From: <th...@tu...> - 2007-10-09 12:32:52
|
Dave Airlie wrote: > >>> >> Dave, >> I like the idea of moving over to clflush, but I still think we >> shouldn't use TT drmBOs for batch buffers and buffers with similar use. >> (i915tex uses a sub-allocator for batch buffers, which avoids the cache >> flushes completely during normal rendering). >> I think something similar should be used from the X server. > > However you weren't doing in-kernel relocations.. ioremap/iounmap are > both causing flushes... so we would need to keep ioremapped cached > copies of the batchbuffer bo around.. which wastes vmalloc space.. or > use kmap and flush once per buffer.. my previous attempts to use kmap > without flushing failed badly.. > > Dave.

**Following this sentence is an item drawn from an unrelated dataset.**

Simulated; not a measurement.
{"formula": "CaPd5Au6", "space_group": "Cmmm", "property": "electric field gradients and quadrupole couplings", "method": {"name": "r²SCAN", "program": "our DFT code", "known_error": "In our tests on 74 crystals, 83 quadrupole couplings of various elements lay typically 10% from the measured ones, and within 25% four times in five, though small ones can be far off."}, "notes": ["The gradients are for atoms at rest. Vzz is the tensor's principal value of largest size. A coupling is the size of eQVzz/h, for the isotope's tabulated quadrupole moment Q (Stone, IAEA, INDC(NDS)-0833, 2021). A site's number counts its element's sites in the structure's order. The gradients are calculated with harder PAW data than usual, which can change the gradients at elements other than Au by about a tenth.", "Spin–orbit coupling is left out, which can move the gradients at and beside Au. In our tests it moved some heavy elements' by next to nothing, and Bi's in Bi₂Se₃ by over half."], "caution": "Some of these results are doubtful; see the notes after them.", "structure": {"cell": {"a": 4.136, "b": 12.285, "c": 7.984}, "sites": [["Ca", "2a", 0, 0, 0], ["Pd", "2d", 0, 0, 0.5], ["Pd", "4i", 0, 0.3312, 0], ["Pd", "4j", 0, 0.3355, 0.5], ["Au", "4l", 0, 0.5, 0.2605], ["Au", "8n", 0, 0.1696, 0.2573]], "relaxed_in": "r²SCAN", "starting_structure": "a calculated one from the Alexandria database"}, "values": {"sites": {"Ca": {"Vzz_1e21_V_per_m2": 0.37, "asymmetry": 0.43, "isotope": "43Ca", "quadrupole_coupling_size_MHz": 0.365, "highest_NQR_line_MHz": 0.077}, "Pd1": {"Vzz_1e21_V_per_m2": -1.47, "asymmetry": 0.39, "isotope": "105Pd", "quadrupole_coupling_size_MHz": 23.4, "highest_NQR_line_MHz": 6.83}, "Pd2": {"Vzz_1e21_V_per_m2": -3.59, "asymmetry": 0.39, "isotope": "105Pd", "quadrupole_coupling_size_MHz": 57.2, "highest_NQR_line_MHz": 16.7}, "Pd3": {"Vzz_1e21_V_per_m2": null}}}, "ground_state": {"method": "r²SCAN", "program": "our DFT code", "energy_above_hull_meV_per_atom": 27, "magnetic_order": "none"}, "notes_on_the_results": {"notes": ["In 10²¹ V/m², Vzz comes out as +0.63 (asymmetry 0.83) at Pd3. That isn't given as a value, since it changes much with the k-points.", "By Löwdin's projections, Au1's d orbitals hold 9.72 electrons, and dxy + dx²−y² − (dxz + dyz)/2 − dz² is 0.00, with z along the axis of Vzz; Au2's d orbitals hold 9.72 electrons, and dxy + dx²−y² − (dxz + dyz)/2 − dz² is +0.01, with z along the axis of Vzz. These counts move charge from anions to cations, so they compare only between sites with like neighbours, and to about 0.03 electron. A positive imbalance makes Vzz more positive, but uneven p orbitals, which aren't counted, often outweigh it.", "The gradient at Pd1 and Pd2 is what is left of large parts that cancel. In our repeats of gradients over 0.3 × 10²¹ V/m² that passed our other checks, our DFT code's and VASP's sizes differed by over a quarter at 3 of 36 sites of Pd and 12 of 55 of Pt.", "At Ca, Pd1 and Pd2, a coarser mesh of k-points may change the gradient by up to a quarter, or by 0.04 × 10²¹ V/m² where it is small.", "Where the asymmetry is near 1, Vzz's sign and axis say little."]}, "run_times": {"this_property": ["Our DFT code, r²SCAN single point with electric field gradients (12 atoms, 960 k-points, 800 eV cutoff): 66 s on 16 vCPUs (AMD EPYC).", "Our DFT code, r²SCAN single point with electric field gradients (12 atoms, 432 k-points, 800 eV cutoff): 2.3 min on 4 vCPUs (Intel Xeon).", "Our DFT code, r²SCAN single point (12 atoms, 432 k-points): 60 s on 4 vCPUs (Intel Xeon).", "Together these used 31 vCPU-minutes."]}}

Ah, OK. I see what you mean. So I know the Intel docs states that you must not access GART-mapped pages in CMA mode, but they don't say why. Are you using this mode for the kmap / flush mode? Since Poulsbo is CMA, to avoid the SMP ipi issue, it should be possible to enclose the whole reloc fixup within a spinlock and use kmap_atomic which should be faster than kmap. Since within a spinlock, also preemption is disabled we can guarantee that a batchbuffer write followed by a clflush executes on the same processor => no need for ipi, and the clflush can follow immediately after a write. We've used this technique in psb_mmu.c, although we're using preempt_disable() / preempt_enable() to collect per-processor clflushes. So, basically something like the following should be a fast ipi-free way to do this: spin_lock() while(more_relocs_to_do) { kmap_atomic(dst_buffer); // Reuse old map if same page apply_reloc(): clflush(newly_written_address); kunmap_atomic(dst_buffer); } spin_unlock(); /Thomas |